WORK TO BE COMPLETED = According to the panel summary on corporate accountability, what does Delaware's corporate framework prioritize?

STUDY TEXT =
^^^^^^^^^^^^^^^^

Moderator:  Anat Admati, Stanford Graduate School of Business    

Panelists:

  • Ellen S. Podgor, Stetson University College of Law
  • Elizabeth Pollman, University of Pennsylvania Carey Law School
  • Fabio De Pasquale, Public Prosecutor's Office, Milan, Italy

Discussant: Jennifer Taub, Wayne State University Law School

 

Key Takeaways:

Corporations Are Legal Fictions With Real Power: Anat Admati emphasized that corporations are powerful legal entities created and governed by human-designed laws. She underscored the need for robust enforcement, noting that rules alone are insufficient if those writing and enforcing them lack accountability.

Corporate Law Is a Weak Tool for Accountability: Elizabeth Pollman explained that corporate law is largely ineffective for addressing misconduct. Most enforcement happens outside corporate law, through regulations or litigation involving securities fraud.

Delaware Law Favors Flexibility Over Accountability: Pollman explained that Delaware’s corporate framework prioritizes managerial discretion, limiting oversight through exculpation clauses and procedural barriers. While recent reforms have modestly expanded fiduciary scrutiny, structural incentives still deter meaningful accountability.

^^^^^^^^^^^^^^^^

PROVIDED RECORDS =

With r2SCAN+rVV10, we obtain for a Si atom (in SiH2; bonded to 2 H, and to O of the surface) of the adsorbed product of the step O-SiH2(NEt2)* + H → O-SiH2* + HNEt2 (earlier: SiH2(NEt2)2 binds at O-H and loses NEt2 as HNEt2) on α-cristobalite SiO2(101) with 4.9 single silanols per nm² (coverage 0.61 per nm²) (remark: the product may have lower forms) a shortest bond length Si-H of 1.48 Å, a longest bond length Si-H of 1.49 Å, a bond length Si-O (to the surface) of 1.63 Å and a height above the adsorbate-free surface's top heavy atom of 1.4 Å.

With rev-vdW-DF2, we obtain for SiHOH(a) → SiOH(a) + H(a) on the Mo(110) facet (remark: this method missed its lab check) an activation barrier from the adsorbed reactant of 0.03 eV.

Calculations on the reaction Pt(acac)* + H* → Pt* + Hacac* on Pt(111) (Hacac: acetylacetone (enol), acac: acetylacetonate) with harmonic transition-state theory on rev-vdW-DF2 (remark: this method missed its lab check on barriers; the saddle is only one stage's, and another may be higher; DFT didn't follow the whole path) yield a log10 of the forward rate constant in s⁻¹ (200 °C, per site at unit coverages) of 4.8, a log10 of the forward rate constant in s⁻¹ (300 °C, per site at unit coverages) of 5.9, a log10 of the forward rate constant in s⁻¹ (400 °C, per site at unit coverages) of 6.7 and a log10 of the backward rate constant in s⁻¹ (300 °C, per site at unit coverages) of 11.0.

When Nb3Te4 (P63/m) is measured, a = 10.671, c = 3.647 Å. Calculations on Nb<sub>3</sub>Te<sub>4</sub> in P6<sub>3</sub>/m with r2SCAN (remark: without dispersion, so weakly bound layers or chains may lie too far apart) yield a lattice constant a of 10.814 Å and a lattice constant c of 3.661 Å.

With r2SCAN+rVV10, we obtain for the etch step *RuO3 + *Cl → RuO3Cl(g) (the Ru is an adatom, and takes Cl from the terrace) on Ru(0001) with 4.0 Cl per nm² on its terrace (1.01 nm² cell) (remark: not checked against measurements; the open-shell product is less sure; the product is barely a minimum) a desorption energy of the gaseous product of 5.42 eV.

With r2SCAN+rVV10, we obtain for wurtzite GaN alloyed with Gd at 8.33% of the cation sites ((0001) film, +2% biaxial strain, one Ga<sub>44</sub>Gd<sub>4</sub>N<sub>48</sub> SQS, single-domain) (remark: this method missed its lab check) a piezoelectric constant d33,f of a clamped film (along its normal) of 4.36 pm/V.

With rev-vdW-DF2, we obtain for adsorbed HCO on Al/Rh-terminated RhAl(110) a net Bader charge on the adsorbate of -0.60 e, a work function change on adsorption (one adsorbate per 1.01 nm²) of -0.14 eV and a highest harmonic wavenumber of the adsorbate of 2878 cm-1.

With r2SCAN+rVV10, we obtain for a 6-atom In cluster on hydroxylated α-Al<sub>2</sub>O<sub>3</sub>(0001), with 15.3 bridging OH per nm² (lowest-energy 3D or upright configuration) a shortest In-In distance within the cluster of 2.79 Å, a shortest distance to a surface O atom of 2.44 Å, a net Bader charge on the cluster of 0.15 e, a net Hirshfeld spin moment on the cluster of 0.0 μB and an adhesion energy against the free cluster frozen in this shape (positive if bound) of 1.58 eV.

With transition-state theory on rev-vdW-DF2//r2SCAN+rVV10, we obtain for the reaction AsH3 → AsH2* + H* on bare Si0.5Ge0.5(100), with buckled dimers (p(2×2)) (1.22 nm² cell, gas at 10 Pa) (remark: this method missed its lab check on sticking probabilities; a by-product's leaving isn't counted; a lower path may exist; one random arrangement of the alloy; the product can fall back, so it assumes a further step that takes 1 s) a log10 of the net rate per site in s⁻¹, ignoring competing reactions (150 °C) of 4.4, a log10 of the net rate per site in s⁻¹, ignoring competing reactions (250 °C) of 2.2, a log10 of the net rate per site in s⁻¹, ignoring competing reactions (350 °C) of 0.0 and a log10 of the net rate per site in s⁻¹, ignoring competing reactions (450 °C) of -1.5.

Calculations on gaseous Si(NMe2)3(NEtMe) (name: tris(dimethylamino)(ethylmethylamino)silane) with ωB97X-D3(BJ) yield a Hirshfeld charge on the Si atom of 0.46 e, a Hirshfeld charge on each dimethylamido ligand of -0.12 e and a Hirshfeld charge on the ethylmethylamido ligand of -0.11 e.

With LDA, we obtain for monoclinic (P21/c) Hf0.5Zr0.5O2 with Al on 12.5% of the cation sites, Ce on 6.25% of the cation sites and compensating vacancies on 3.12% of the O sites (stress-free, one quasi-random Hf13Zr13Al4Ce2O62 cell) a mean static permittivity (at fixed strain) of 19.5, a lowest principal static permittivity (at fixed strain) of 16.5, a middle principal static permittivity (at fixed strain) of 19.4 and a highest principal static permittivity (at fixed strain) of 22.4.

With r2SCAN+rVV10, we obtain for a rocksalt-structured MgO/CaO superlattice with (110) interfaces (repeat unit of 1 then 1 cation planes, zero applied stress, space group P4/mmm, axes a ≤ b of the pseudocubic cell) (remark: not checked against measurements) a lattice constant a of 4.541 Å, a lattice constant b of 4.541 Å, a lattice constant c of 4.534 Å and a volume per formula unit of 23.38 Å³.

Calculations on the band of the twist of BH2 bonded to two Si (mixed with the wag of H bonded to B and Si; one mode per cell) at the reacting site after the step B2H6(g) → BH3* + BH3(g) (at the two atoms of one dimer (bare Si and bare Si)) on H/Si(001)-(2×1) (fully covered apart from the reacting sites) (A<sub>cell</sub> = 2.4 nm²) with PBEsol (remark: not checked against measurements; the product may have lower forms; rough, from few k-points) yield an infrared intensity (per cell, summed over both in-plane directions) of 0.0 km/mol.

With HSE06, we obtain for an interstitial oxygen atom (O<sub>i</sub>) in zinc-blende indium(III) antimonide in F-43m (μ<sub>i</sub> = μ<sub>i</sub>(pure element) for every species) (remark: an unsure finite-size correction; a lower state may be missing; not checked against measurements) a formation energy with Fermi level in mid gap of -0.70 eV, a most stable charge with Fermi level in mid gap of 0.00 e and a formation energy with Fermi level at valence band top (charge 0) of -0.70 eV.

With DD-RSH-CAM, we obtain for a substitutional ruthenium impurity at the yttrium site (Ru<sub>Y</sub>) in YAG (yttrium aluminum garnet) in Ia-3d an emission width at 300 K (hole capture at charge -1) of 0.80 eV.

With LDA, we obtain for monoclinic (P21/c) Hf0.5Zr0.5O2 with Al on 6.25% of the cation sites, Sc on 6.25% of the cation sites and compensating vacancies on 3.12% of the O sites (stress-free, one quasi-random Hf14Zr14Al2Sc2O62 cell) (remark: not checked against measurements; a more distorted form of the stress-free polar phase is lower) an energy relative to the polar Pca21 phase of -40.4 meV per formula unit.

With LAK on r2SCAN geometries, we obtain for an O atom (bonded to 1 In, 1 Ga and 2 Zn at 1.89 to 2.14 Å) in amorphous In-Ga-Zn oxide (In:Ga:Zn = 2:1:1) (defect-free, quenched sample 6) (remark: such values missed their lab check; a learned potential made the glass) a quadrupole coupling C_Q of ¹⁷O of 4.17 MHz.

Calculations on the Σ = 3 (55-1)/(117)[1-10] asymmetrical tilt boundary in CsCl-type IrAl with RPBE (remark: not checked against measurements; a lower structure may exist) yield a work of separation of 3.12 J/m².

With PBE0-D3(BJ)/SMD//B3LYP-D4 with no outer waters, we obtain for the aqueous conversion of [TiO(C2O4)(OH)2]²⁻ (distorted square pyramidal, singlet, ligand bound by 2 carboxyl O) to [TiO(C2O4)(OH)2(H2O)]²⁻ (octahedral, singlet, ligand bound by 2 carboxyl O) (balanced by liquid water; ligand, in any protonation state: oxalate) (remark: not checked against measurements) a standard Gibbs energy change at 25 °C of 25.5 kJ/mol.

With transition-state theory on optB88-vdW//r2SCAN+rVV10, we obtain for the reaction benzotriazole → C6H4N3* + H* (by N-H scission, with the H going to the surface's N) on pristine TiN(100) (1.16 nm² periodic slab, gas held at 10 Pa) (remark: r2SCAN+rVV10 missed its lab check on sticking probabilities; the product can fall back, so it assumes a further step that takes 1 s; with estimated vibrations) a log10 of the net rate per site in s⁻¹, ignoring competing reactions (150 °C) of 0.4, a log10 of the net rate per site in s⁻¹, ignoring competing reactions (250 °C) of 0.2, a log10 of the net rate per site in s⁻¹, ignoring competing reactions (350 °C) of -1.7 and a log10 of the net rate per site in s⁻¹, ignoring competing reactions (450 °C) of -3.3.

Calculations on an interstitial hydrogen atom (H<sub>i</sub>) in cassiterite (stannic oxide) (charge +1, Cs symmetry, local vibrational mode: the 3rd highest of 3, a bend or wag of H across its bond to O) with r2SCAN yield a share of the mode's kinetic energy (on the defect's H) of 0.87, a share of the mode's kinetic energy (on an O 0.99 Å from the defect's H) of 0.09 and an angle of the motion from the c axis (for the defect's H) of 0 degrees.

Calculations on the aqueous oxidation of the Si-H bond of Si(SiH3)(PH2)(OH)-H (a cluster model of silicon with phosphorus) by HO2⁻ (3 further explicit waters, etchant at 1 mol/L, multistep oxidation) with B3LYP-D4/C-PCM (remark: this method missed its lab check) yield a Gibbs energy rise at 25 °C (between the two points that set ωB97M-V's barrier) of 54.9 kJ/mol.

With r2SCAN+rVV10//rev-vdW-DF2, we obtain for the elementary step SiCl₂CH₂CHCH₂* → SiClCH₂CHCH₂* + Cl* on the Si-terminated (011) surface of MnP-type RhSi (axes b < a < c) (remark: not checked against measurements) a reaction energy (each species adsorbed separately) of -0.42 eV.

With HSE06, we obtain for an interstitial chlorine atom (Cl<sub>i</sub>) in ordered In<sub>0.75</sub>Al<sub>0.25</sub>As in P-43m (atomically ordered alloy, each species in equilibrium with its pure elemental phase) (remark: a lower state may be missing; not checked against measurements) a formation energy with Fermi level in mid gap of 0.76 eV, a most stable charge with Fermi level in mid gap of 1 e, a formation energy with Fermi level at valence band top (charge +1) of 0.24 eV and a formation energy with Fermi level at valence band top (charge -1) of 2.05 eV.

With scalar-relativistic CCSD(T), we obtain for the oxygen–osmium neutral-atom pair in isolation (zero of energy at infinitely separated atoms, lowest electronic state obtained) (remark: not checked against measurements; lacks spin-orbit coupling, which matters here) an interaction energy (1.4 Å apart) of -2.883 eV and an interaction energy (1.5 Å apart) of -4.653 eV.

With r2SCAN-D4//ωB97X-D3(BJ), we obtain for the removal of one fluorine atom from an isolated RhF(OH) molecule to leave Rh(OH) (remark: not checked against measurements) a bond dissociation energy at 0 K of 4.55 eV.

With harmonic transition-state theory on r2SCAN+rVV10//rev-vdW-DF2, we obtain for H atom transfer from adsorbed CHNH to the Si-terminated CoSi<sub>2</sub>(111) surface, leaving HCN* (remark: the same calculation in rev-vdW-DF2 missed its lab check on barriers) a log10 of the forward rate constant in s⁻¹ (200 °C) of -1.1, a log10 of the forward rate constant in s⁻¹ (300 °C) of 1.4, a log10 of the forward rate constant in s⁻¹ (400 °C) of 3.2 and a log10 of the backward rate constant in s⁻¹ (300 °C, per site at unit coverages) of 1.7.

^^^^^^^^^^^^^^^^

ANSWER FOR THE TASK = Managerial discretion.